◆ TASK TO COMPLETE ◆
What to return is the tail of the data, from the line that contains "O 3.411 4.351 1.985" down to the last line, copied exactly.

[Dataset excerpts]

◆ ◆ ◆ ◆

Relaxed structures: RbMgBO3

One point defect at a time was put into RbMgBO3: O vacancy; Rb vacancy; B interstitial. The perfect cell has 24 atoms. Its lattice was held, and the atoms relaxed.

A neutral O vacancy in RbMgBO3 (P213), 24-atom cell, relaxed in r2SCAN (VASP):
23
Lattice="6.9289 0 0 0 6.9289 0 0 0 6.9289" pbc="T T T"
Rb 0.768 0.751 0.737
Mg 4.242 6.17 0.754
B 2.455 4.485 1.023
O 1.52 3.479 1.06
O 3.446 1.061 1.528
O 3.463 4.528 1.955
O 5.405 0.01 2.377
B 4.471 1.024 2.442
Mg 2.664 2.706 2.736
Rb 6.175 4.201 2.688
O 1.016 1.556 3.5
O 4.51 1.927 3.477
Mg 6.196 0.731 4.174
Rb 2.727 6.202 4.217
B 0.946 2.424 4.584
O 1.891 3.444 4.559
O 0.016 5.864 4.961
O 5.039 0.027 5.875
B 5.935 5.91 5.891
Mg 0.813 4.248 6.136
Rb 4.203 2.706 6.174
O 5.88 4.97 6.894
O 2.437 5.4 6.92

A neutral O vacancy in RbMgBO3 (P213), 24-atom cell, relaxed in PBEsol (VASP):
23
Lattice="6.926 0 0 0 6.926 0 0 0 6.926" pbc="T T T"
Rb 0.776 0.759 0.733
Mg 4.236 6.168 0.752
B 2.444 4.488 1.028
O 1.506 3.477 1.071
O 3.449 1.071 1.518
O 3.458 4.535 1.962
O 5.415 0.01 2.365
B 4.478 1.027 2.436
Mg 2.672 2.706 2.734
Rb 6.165 4.206 2.687
O 1.032 1.544 3.503
O 4.522 1.935 3.474
Mg 6.195 0.734 4.175
Rb 2.72 6.194 4.223
B 0.957 2.419 4.58
O 1.905 3.436 4.571
O 0.014 5.853 4.951
O 5.028 0.028 5.865
B 5.925 5.902 5.884
Mg 0.8 4.237 6.139
Rb 4.205 2.699 6.168
O 5.861 4.954 6.887
O 2.42 5.407 6.919

A neutral Rb vacancy in RbMgBO3 (P213), 24-atom cell, spin-polarized, relaxed in r2SCAN (VASP):
{"group": "R3", "cell": {"a": 9.799, "c": 12.001}, "sites": [["B", "3a", 0, 0, 0.8576], ["B", "9b", 0.096, 0.4021, 0.0496], ["Mg", "3a", 0, 0, 0.3738], ["Mg", "9b", 0.0246, 0.2597, 0.8713], ["O", "9b", 0.0231, 0.1966, 0.4772], ["O", "9b", 0.0634, 0.3477, 0.7085], ["O", "9b", 0.1458, 0.1336, 0.8573], ["O", "9b", 0.1954, 0.4526, 0.9596], ["Rb", "9b", 0.0944, 0.6896, 0.2966]]}

A neutral Rb vacancy in RbMgBO3 (P213), 24-atom cell, spin-polarized, relaxed in PBEsol (VASP):
{"group": "R3", "cell": {"a": 9.795, "c": 11.996}, "sites": [["B", "3a", 0, 0, 0.8564], ["B", "9b", 0.0963, 0.4019, 0.0499], ["Mg", "3a", 0, 0, 0.3757], ["Mg", "9b", 0.0245, 0.2603, 0.8712], ["O", "9b", 0.0222, 0.1962, 0.4782], ["O", "9b", 0.0639, 0.3476, 0.7079], ["O", "9b", 0.1464, 0.1341, 0.8562], ["O", "9b", 0.1971, 0.4522, 0.96], ["Rb", "9b", 0.094, 0.6888, 0.2964]]}

A neutral B interstitial in RbMgBO3 (P213), 24-atom cell, spin-polarized, relaxed in r2SCAN (VASP):
25
Lattice="6.9289 0 0 0 6.9289 0 0 0 6.9289" pbc="T T T"
O 2.305 5.186 0.043
Rb 1.283 0.796 0.14
Mg 4.016 5.96 0.684
B 2.349 4.294 1.097
O 1.434 3.287 1.169
O 3.523 0.756 1.636
O 3.407 4.34 1.977
O 0.132 6.31 2.002
B 6.066 0.133 2.131
B 4.641 0.912 2.446
Rb 6.079 3.93 2.735
Mg 2.642 2.518 2.826
O 0.98 1.478 3.65
O 4.494 1.751 3.551
Rb 2.514 6.078 4.039
Mg 6.061 0.828 4.531
B 0.932 2.482 4.571
O 1.906 3.43 4.622
O 6.847 5.913 5.164
O 6.779 2.531 5.437
O 4.808 6.864 5.923
B 5.748 5.855 5.982
Rb 4.134 2.636 6.307
Mg 0.621 4.234 6.28
O 5.621 4.862 6.916

A neutral B interstitial in RbMgBO3 (P213), 24-atom cell, spin-polarized, relaxed in PBEsol (VASP):
25
Lattice="6.926 0 0 0 6.926 0 0 0 6.926" pbc="T T T"
O 2.303 5.199 0.042
Rb 1.256 0.798 0.171
Mg 4.02 5.968 0.689
B 2.354 4.3 1.096
O 1.438 3.285 1.166
O 3.515 0.774 1.63
O 3.411 4.351 1.985
O 0.125 6.284 2.008
B 6.054 0.118 2.139
B 4.636 0.923 2.443
Rb 6.082 3.911 2.716
Mg 2.643 2.525 2.822
O 4.498 1.767 3.547
O 0.978 1.474 3.635
Rb 2.508 6.075 4.035
Mg 6.061 0.821 4.523
B 0.933 2.474 4.57
O 1.913 3.427 4.625
O 6.853 5.908 5.16
O 6.778 2.519 5.443
O 4.802 6.862 5.914
B 5.747 5.849 5.976
Rb 4.136 2.635 6.301
Mg 0.627 4.23 6.276
O 5.616 4.849 6.911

◆ ◆ ◆ ◆

◆ EXERCISE RESPONSE ◆
O 3.411 4.351 1.985
O 0.125 6.284 2.008
B 6.054 0.118 2.139
B 4.636 0.923 2.443
Rb 6.082 3.911 2.716
Mg 2.643 2.525 2.822
O 4.498 1.767 3.547
O 0.978 1.474 3.635
Rb 2.508 6.075 4.035
Mg 6.061 0.821 4.523
B 0.933 2.474 4.57
O 1.913 3.427 4.625
O 6.853 5.908 5.16
O 6.778 2.519 5.443
O 4.802 6.862 5.914
B 5.747 5.849 5.976
Rb 4.136 2.635 6.301
Mg 0.627 4.23 6.276
O 5.616 4.849 6.911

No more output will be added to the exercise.